Using the records below, write out again exactly the lines that begin at the line containing "remark: doubtful: it relaxed" and end at the line containing "mean biaxial stress", and no other lines.
»»
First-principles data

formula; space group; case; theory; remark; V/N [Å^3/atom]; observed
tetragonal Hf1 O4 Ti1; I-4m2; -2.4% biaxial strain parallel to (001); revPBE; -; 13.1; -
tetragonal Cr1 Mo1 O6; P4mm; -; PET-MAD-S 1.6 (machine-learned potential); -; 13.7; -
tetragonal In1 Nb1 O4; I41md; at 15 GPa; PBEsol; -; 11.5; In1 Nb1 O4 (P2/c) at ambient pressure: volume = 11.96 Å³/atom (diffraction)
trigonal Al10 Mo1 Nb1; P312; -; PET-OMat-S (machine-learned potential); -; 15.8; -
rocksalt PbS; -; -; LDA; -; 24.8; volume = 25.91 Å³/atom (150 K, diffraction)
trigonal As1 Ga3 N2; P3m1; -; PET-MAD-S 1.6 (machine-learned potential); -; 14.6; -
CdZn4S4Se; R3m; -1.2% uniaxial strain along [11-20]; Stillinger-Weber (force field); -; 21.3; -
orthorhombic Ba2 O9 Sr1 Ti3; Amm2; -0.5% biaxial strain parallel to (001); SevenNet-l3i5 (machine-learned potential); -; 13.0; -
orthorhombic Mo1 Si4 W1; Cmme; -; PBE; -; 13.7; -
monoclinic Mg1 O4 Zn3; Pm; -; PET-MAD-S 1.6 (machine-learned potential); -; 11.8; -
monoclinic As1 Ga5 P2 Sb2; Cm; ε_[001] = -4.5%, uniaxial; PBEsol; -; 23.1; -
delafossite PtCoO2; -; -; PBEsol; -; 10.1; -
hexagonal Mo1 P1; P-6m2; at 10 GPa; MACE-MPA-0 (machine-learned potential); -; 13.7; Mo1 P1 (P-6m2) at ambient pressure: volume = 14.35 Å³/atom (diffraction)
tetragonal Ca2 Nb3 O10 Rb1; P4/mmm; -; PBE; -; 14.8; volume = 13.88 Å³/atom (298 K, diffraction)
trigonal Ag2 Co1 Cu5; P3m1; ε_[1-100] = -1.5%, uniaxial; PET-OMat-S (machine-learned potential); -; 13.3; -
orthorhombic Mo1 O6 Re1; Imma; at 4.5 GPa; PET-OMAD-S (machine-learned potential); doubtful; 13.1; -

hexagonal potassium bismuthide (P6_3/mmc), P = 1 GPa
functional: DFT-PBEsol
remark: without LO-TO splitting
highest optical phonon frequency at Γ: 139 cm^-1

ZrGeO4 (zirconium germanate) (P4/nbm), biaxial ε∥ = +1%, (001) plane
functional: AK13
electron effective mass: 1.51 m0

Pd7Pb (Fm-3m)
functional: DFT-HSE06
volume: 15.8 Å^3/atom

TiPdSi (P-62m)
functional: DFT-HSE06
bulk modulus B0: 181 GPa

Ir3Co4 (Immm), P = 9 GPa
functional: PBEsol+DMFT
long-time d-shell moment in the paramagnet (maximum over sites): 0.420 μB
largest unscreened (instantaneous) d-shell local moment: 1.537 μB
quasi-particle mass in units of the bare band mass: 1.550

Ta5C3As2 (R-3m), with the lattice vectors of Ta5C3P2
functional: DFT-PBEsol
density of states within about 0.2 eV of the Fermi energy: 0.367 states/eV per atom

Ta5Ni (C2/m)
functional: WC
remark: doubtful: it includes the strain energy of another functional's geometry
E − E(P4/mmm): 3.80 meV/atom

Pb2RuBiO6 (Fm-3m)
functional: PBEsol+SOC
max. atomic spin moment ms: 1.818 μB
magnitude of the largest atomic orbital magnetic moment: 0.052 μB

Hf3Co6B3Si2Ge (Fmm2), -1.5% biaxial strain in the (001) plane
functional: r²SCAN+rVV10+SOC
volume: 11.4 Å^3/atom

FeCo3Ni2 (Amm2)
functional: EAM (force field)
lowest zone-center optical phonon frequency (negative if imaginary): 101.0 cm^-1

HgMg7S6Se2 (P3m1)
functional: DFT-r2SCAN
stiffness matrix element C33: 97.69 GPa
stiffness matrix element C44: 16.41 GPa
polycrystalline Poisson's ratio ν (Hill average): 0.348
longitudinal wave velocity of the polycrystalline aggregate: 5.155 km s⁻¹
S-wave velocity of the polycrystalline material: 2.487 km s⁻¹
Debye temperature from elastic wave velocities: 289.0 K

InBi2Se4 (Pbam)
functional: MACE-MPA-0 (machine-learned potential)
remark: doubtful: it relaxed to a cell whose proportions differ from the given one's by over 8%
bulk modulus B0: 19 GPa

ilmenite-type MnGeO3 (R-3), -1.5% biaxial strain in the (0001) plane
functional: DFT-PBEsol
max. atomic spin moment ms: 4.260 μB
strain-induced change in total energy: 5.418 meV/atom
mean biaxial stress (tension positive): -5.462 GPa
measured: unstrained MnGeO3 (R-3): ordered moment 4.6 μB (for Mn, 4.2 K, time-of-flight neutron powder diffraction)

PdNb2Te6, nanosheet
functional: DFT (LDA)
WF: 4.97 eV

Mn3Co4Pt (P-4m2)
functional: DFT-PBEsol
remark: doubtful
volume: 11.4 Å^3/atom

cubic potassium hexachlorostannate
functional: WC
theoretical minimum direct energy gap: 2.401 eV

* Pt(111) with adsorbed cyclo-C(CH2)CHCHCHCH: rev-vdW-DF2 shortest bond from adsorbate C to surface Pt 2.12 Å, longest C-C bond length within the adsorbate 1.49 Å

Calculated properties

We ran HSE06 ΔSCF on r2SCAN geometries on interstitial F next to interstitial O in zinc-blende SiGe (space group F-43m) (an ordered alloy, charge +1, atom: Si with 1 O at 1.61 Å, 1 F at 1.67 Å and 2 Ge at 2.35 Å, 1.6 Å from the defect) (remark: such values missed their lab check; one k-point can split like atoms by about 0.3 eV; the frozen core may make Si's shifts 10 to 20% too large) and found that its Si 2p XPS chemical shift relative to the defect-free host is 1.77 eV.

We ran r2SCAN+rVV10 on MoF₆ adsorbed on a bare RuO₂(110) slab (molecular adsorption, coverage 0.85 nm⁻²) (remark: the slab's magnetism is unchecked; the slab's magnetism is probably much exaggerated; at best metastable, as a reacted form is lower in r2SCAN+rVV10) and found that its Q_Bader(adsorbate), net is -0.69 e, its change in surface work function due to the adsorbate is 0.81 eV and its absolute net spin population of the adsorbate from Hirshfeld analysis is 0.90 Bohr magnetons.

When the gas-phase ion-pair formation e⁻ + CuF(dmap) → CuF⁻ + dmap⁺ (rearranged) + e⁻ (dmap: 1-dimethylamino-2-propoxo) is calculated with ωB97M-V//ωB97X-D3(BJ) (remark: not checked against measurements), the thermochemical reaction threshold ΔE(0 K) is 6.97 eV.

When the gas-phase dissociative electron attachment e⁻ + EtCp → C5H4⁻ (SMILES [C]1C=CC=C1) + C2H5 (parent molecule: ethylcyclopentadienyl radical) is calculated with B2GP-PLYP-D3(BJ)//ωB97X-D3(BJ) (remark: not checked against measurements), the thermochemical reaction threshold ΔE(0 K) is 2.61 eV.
««
»»
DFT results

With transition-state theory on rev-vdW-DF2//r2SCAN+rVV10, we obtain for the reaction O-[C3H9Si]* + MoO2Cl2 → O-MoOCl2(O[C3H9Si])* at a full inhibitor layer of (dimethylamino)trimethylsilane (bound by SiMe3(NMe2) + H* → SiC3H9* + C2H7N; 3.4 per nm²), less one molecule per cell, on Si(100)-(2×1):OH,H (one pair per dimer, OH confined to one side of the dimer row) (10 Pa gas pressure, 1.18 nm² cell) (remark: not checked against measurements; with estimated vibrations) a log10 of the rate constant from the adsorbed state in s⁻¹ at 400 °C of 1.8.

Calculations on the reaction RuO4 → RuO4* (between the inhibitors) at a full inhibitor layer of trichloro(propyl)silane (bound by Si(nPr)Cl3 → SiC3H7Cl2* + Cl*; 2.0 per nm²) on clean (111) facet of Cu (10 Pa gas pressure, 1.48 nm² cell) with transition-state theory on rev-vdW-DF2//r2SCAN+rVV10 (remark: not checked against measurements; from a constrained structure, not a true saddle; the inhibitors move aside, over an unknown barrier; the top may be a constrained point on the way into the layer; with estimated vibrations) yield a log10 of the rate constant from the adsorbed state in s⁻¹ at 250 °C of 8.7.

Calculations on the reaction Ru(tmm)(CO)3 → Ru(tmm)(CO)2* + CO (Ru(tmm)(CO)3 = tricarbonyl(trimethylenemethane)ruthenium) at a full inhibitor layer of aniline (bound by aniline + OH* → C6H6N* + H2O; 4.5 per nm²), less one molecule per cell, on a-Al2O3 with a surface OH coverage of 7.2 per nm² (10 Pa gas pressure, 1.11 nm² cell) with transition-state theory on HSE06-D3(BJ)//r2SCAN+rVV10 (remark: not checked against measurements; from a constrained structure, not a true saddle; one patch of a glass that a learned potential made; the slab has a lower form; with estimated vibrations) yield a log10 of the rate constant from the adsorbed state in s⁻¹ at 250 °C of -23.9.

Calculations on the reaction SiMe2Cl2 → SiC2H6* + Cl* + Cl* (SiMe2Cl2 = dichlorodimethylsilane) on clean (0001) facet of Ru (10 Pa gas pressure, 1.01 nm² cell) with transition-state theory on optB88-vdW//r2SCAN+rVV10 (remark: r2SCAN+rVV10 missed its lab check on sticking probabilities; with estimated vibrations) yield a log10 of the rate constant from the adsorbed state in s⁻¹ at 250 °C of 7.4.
««
-- RESPONSE FOR THIS EXERCISE --
remark: doubtful: it relaxed to a cell whose proportions differ from the given one's by over 8%
bulk modulus B0: 19 GPa

ilmenite-type MnGeO3 (R-3), -1.5% biaxial strain in the (0001) plane
functional: DFT-PBEsol
max. atomic spin moment ms: 4.260 μB
strain-induced change in total energy: 5.418 meV/atom
mean biaxial stress (tension positive): -5.462 GPa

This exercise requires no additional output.